The decision of the referee must be set aside. The chattel mortgage was intended to be, and could lawfully be, a continuing security for any future loans the mortgagee might make; it has not been shown that any equity available to the trustee intervened before the bank made its final loans on the faith of the chattel mortgage and the bank may, therefore, enforce its security.

The case was submitted for decision on affidavits and exhibits. On March 1, 1960, Petitioner, Franklin National Bank, lent $10,000 to the bankrupt and he gave the bank his notes, a Collateral Loan Agreement under which he pledged "the following property: Chattel Mortgage dated March 1, 1960, covering farm equipment," and the Chattell Mortgage, dated March 1, 1960, (and duly filed and refiled), covering ten pieces of automotive or farm equipment.

The Collateral Loan Agreement recites that it was given to induce the bank to make loans to the bankrupt, and to purchase his notes "and any security documents relative thereto," and to grant the bankrupt such renewals as the bank deemed advisable; it provided that the Chattel Mortgage was given as collateral security for the prompt payment of any and every obligation of and liability of the bankrupt to the bank whether then existing or thereafter incurred and whether then or thereafter owing. The Collateral Loan Agreement further provided that it might be terminated "only by written notice to that effect, relating solely to new obligations of the bankrupt subsequently incurred, delivered by the undersigned to the Bank and duly receipted for by it"; upon such termination, the bankrupt was to continue liable on preexisting obligations "and with respect to such obligations and any renewals, extensions thereof or other liabilities arising out of the same," the Agreement was to continue in force.

The Chattel Mortgage, concurrently given and promptly filed, was in the form of a bargain and sale of the scheduled automotive and farm equipment "as security" for the note indebtedness of even date (and renewals and extensions thereof) and "as additional collateral security for the payment of any other obligation or liability * * * of the Mortgagor to the Bank, whether now existing or hereafter arising * * * not exceeding the total amount hereof at any one time." The condition of the Mortgage grant was that if the Mortgagor paid "$10,000 as follows: As described in notes * * * (together with all other sums payable under said notes and hereunder) and all other debts, demands and liabilities secured hereby, as and when the same become due and payable, then this mortgage shall be void."

It appears that the note indebtedness rose to $11,000 and was paid down to nothing on January 31, 1961. There was no debt until, on March 20, 1961, $10,306.67 was borrowed. From that date forward the indebtedness continued, rising to $20,162.66 in September-October 1961 and ending on March 15, 1963, with a debt of $7,749.99 outstanding.

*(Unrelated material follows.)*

When huntite-type Al₃B₄NdO₁₂ is calculated with r2SCAN, the elastic constant (C11) is 400 GPa, the elastic constant (C12) is 210 GPa, the elastic constant (C13) is 104 GPa, the elastic constant (C33) is 257 GPa, the elastic constant (C44) is 74.5 GPa and the elastic constant (C14) is 22.6 GPa.
We ran r2SCAN+rVV10 on MgSe₄Sn₂ (space group C2/m) and found that its elastic constant (C46) is 6.7 GPa.
When MnNi₄Sb (space group C2/m) is calculated with r2SCAN, the elastic constant (C11) is 268 GPa, the elastic constant (C12) is 146 GPa, the elastic constant (C13) is 111 GPa, the elastic constant (C22) is 229 GPa, the elastic constant (C23) is 133 GPa and the elastic constant (C33) is 234 GPa.
When C₆H₁₄CuN₄O₁₂ (space group P-1) is calculated with r2SCAN+rVV10, the elastic constant (C45) is -3.6 GPa, the elastic constant (C46) is 1.2 GPa and the elastic constant (C56) is 1.6 GPa.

The Chattel Mortgage was refiled on or about February 4, 1963, when $8,749.99 and interest was stated to be secured by it. The bankruptcy was voluntary and it took place on June 25, 1963. In his schedules bankrupt listed the Franklin National Bank as a secured creditor for $10,000 and in the personal property schedule listed the automotive and farm equipment as subject to the Mortgage of March 1, 1960, and listed also as a mortgage the refiling of the earlier instrument.

While the Bank made a long series of advances to the Bankrupt, there is no evidence that it was committed or obligated to do so. It must be taken that the making of fresh loans to the bankrupt from time to time was optional with the Bank. It is plain enough, too, that the Bank supposed itself secured and lent on the faith of its supposed security.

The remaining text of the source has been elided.